Lovicott said the simulation has taken over a year to plan.
“This is a full scale exercise and it takes a ton of time to pull something like this off involving multiple agencies,” Lovicott said.
The simulation will involve more than 400 officials from all over the county. Actors will be on the scene in makeup to simulate injuries and casualties from the imitated explosion.
At 7 a.m. UWPD will initiate a loud blast sound effect and trigger a column of smoke from within the stadium. Sirens from the responding vehicles will be turned off by 10 a.m., according to a UWPD statement.
Local police agencies regularly conduct similar training exercises but never anything on this scale, Lovicott said.
“[Camp Randall] is obviously an icon in Madison,” he said. “This will prepare us for something we hope will never happen.

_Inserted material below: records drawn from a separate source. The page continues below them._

1. LaMg2Zn2 (space group I4/mmm): PET-MAD-S 1.6 (machine-learned potential) average volume per atom 22.3 Å³/atom
2. Ga1 In1 Se3 Te1 Zn1 (space group P1): DFT (LDA) me* 0.11 m0
3. cadmium nitride (space group P-3m1), at the lattice parameters of Ca3N2: DFT (r2SCAN) average DOS within approximately ±0.2 eV of the Fermi level 0.097 states/eV per atom
4. Nb2 Re1 S2 Se4 (space group P3m1): rVV10 ΔHf -0.61 eV atom⁻¹
5. As2 S1 Sc3 (space group P-3m1): DFT (LDA) (remark: without LO-TO splitting) highest phonon wavenumber at q = 0 (without LO–TO splitting) 319 cm^-1
6. magnesium sulfide (space group I-4m2), at the lattice parameters of MnS: DFT (r2SCAN) maximum phonon frequency at Γ (simulation cell) 374.9 cm^-1
7. Be1 Cd2 Mg1 Se4 (space group Pm): DD-RSH-CAM calculated bandgap energy 2.80 eV
8. Si1 Ti1 Zr1 (space group I4/mmm): optB88-vdW average DOS within approximately ±0.2 eV of the Fermi level 0.957 states/eV per atom
9. La2RuPd (space group P4/mmm): hybrid DFT (HSE06) (remark: doubtful: it includes the strain energy of another functional's geometry) ΔHf -0.58 eV atom⁻¹
10. scheelite zirconium germanate, biaxially strained by -0.75% in the (001) plane: hybrid DFT (HSE06) (remark: without LO-TO splitting) highest phonon wavenumber at q = 0 (without LO–TO splitting) 819 cm^-1; vs experiment: unstrained ZrGeO4 (I41/a): highest zone-centre phonon 802 cm⁻¹ (powder, Raman spectroscopy)
11. Sb4 Se3 (space group R-3m), -2% axial strain in the [1-100] direction: DFT (LDA) calculated bandgap energy 0.00 eV
12. Ca3 O4 Zn1 (space group I4/mmm): DFT-PBEsol elastic stiffness constant C33 254.6 GPa, elastic stiffness constant C44 75.27 GPa, Hill-averaged Poisson ratio 0.249, longitudinal acoustic velocity (polycrystalline average) 7.420 km/s, shear sound speed (polycrystalline) 4.292 km/s, θD from elastic constants 609.7 K
13. Cl1 F1 N2 Th2 (space group R3m): hybrid DFT (HSE06) calculated bandgap energy 3.06 eV
14. In2AlGaAs2Sb2 (space group Pm): hybrid DFT (HSE06) calculated bandgap energy 0.53 eV
15. Cd2 Se1 Te1 (space group R3m): CHGNet 0.3.0+D3(BJ) (machine-learned potential) average volume per atom 31.4 Å³/atom
16. Mo5 Ta3 (space group P4mm): DFT-PBEsol elastic stiffness constant C33 422.4 GPa, elastic stiffness constant C44 89.97 GPa, Hill-averaged Poisson ratio 0.312, longitudinal acoustic velocity (polycrystalline average) 5.516 km/s, shear sound speed (polycrystalline) 2.882 km/s, θD from elastic constants 380.1 K
17. ZnHgSe2 (space group Cm): DFT (r2SCAN) calculated bandgap energy 0.40 eV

For whatever reason, sports arenas are sometimes looked at as a target because, obviously, you have a lot of people in one given place at one given time.”
Lovicott said judges will oversee the simulation and file a report highlighting the strengths and weaknesses of the agencies involved.
“The success is that we will take a learning experience from [the exercise],” Lovicott said. “Nobody is going to be punished for doing something wrong. This is for us to make sure that we’re prepared if something like this were to happen.”
Activity from the production will wind down by 4 p.m. Lovicott added that while local agencies regularly reproduce situations for training purposes, nothing else on this scale is planned for the coming months.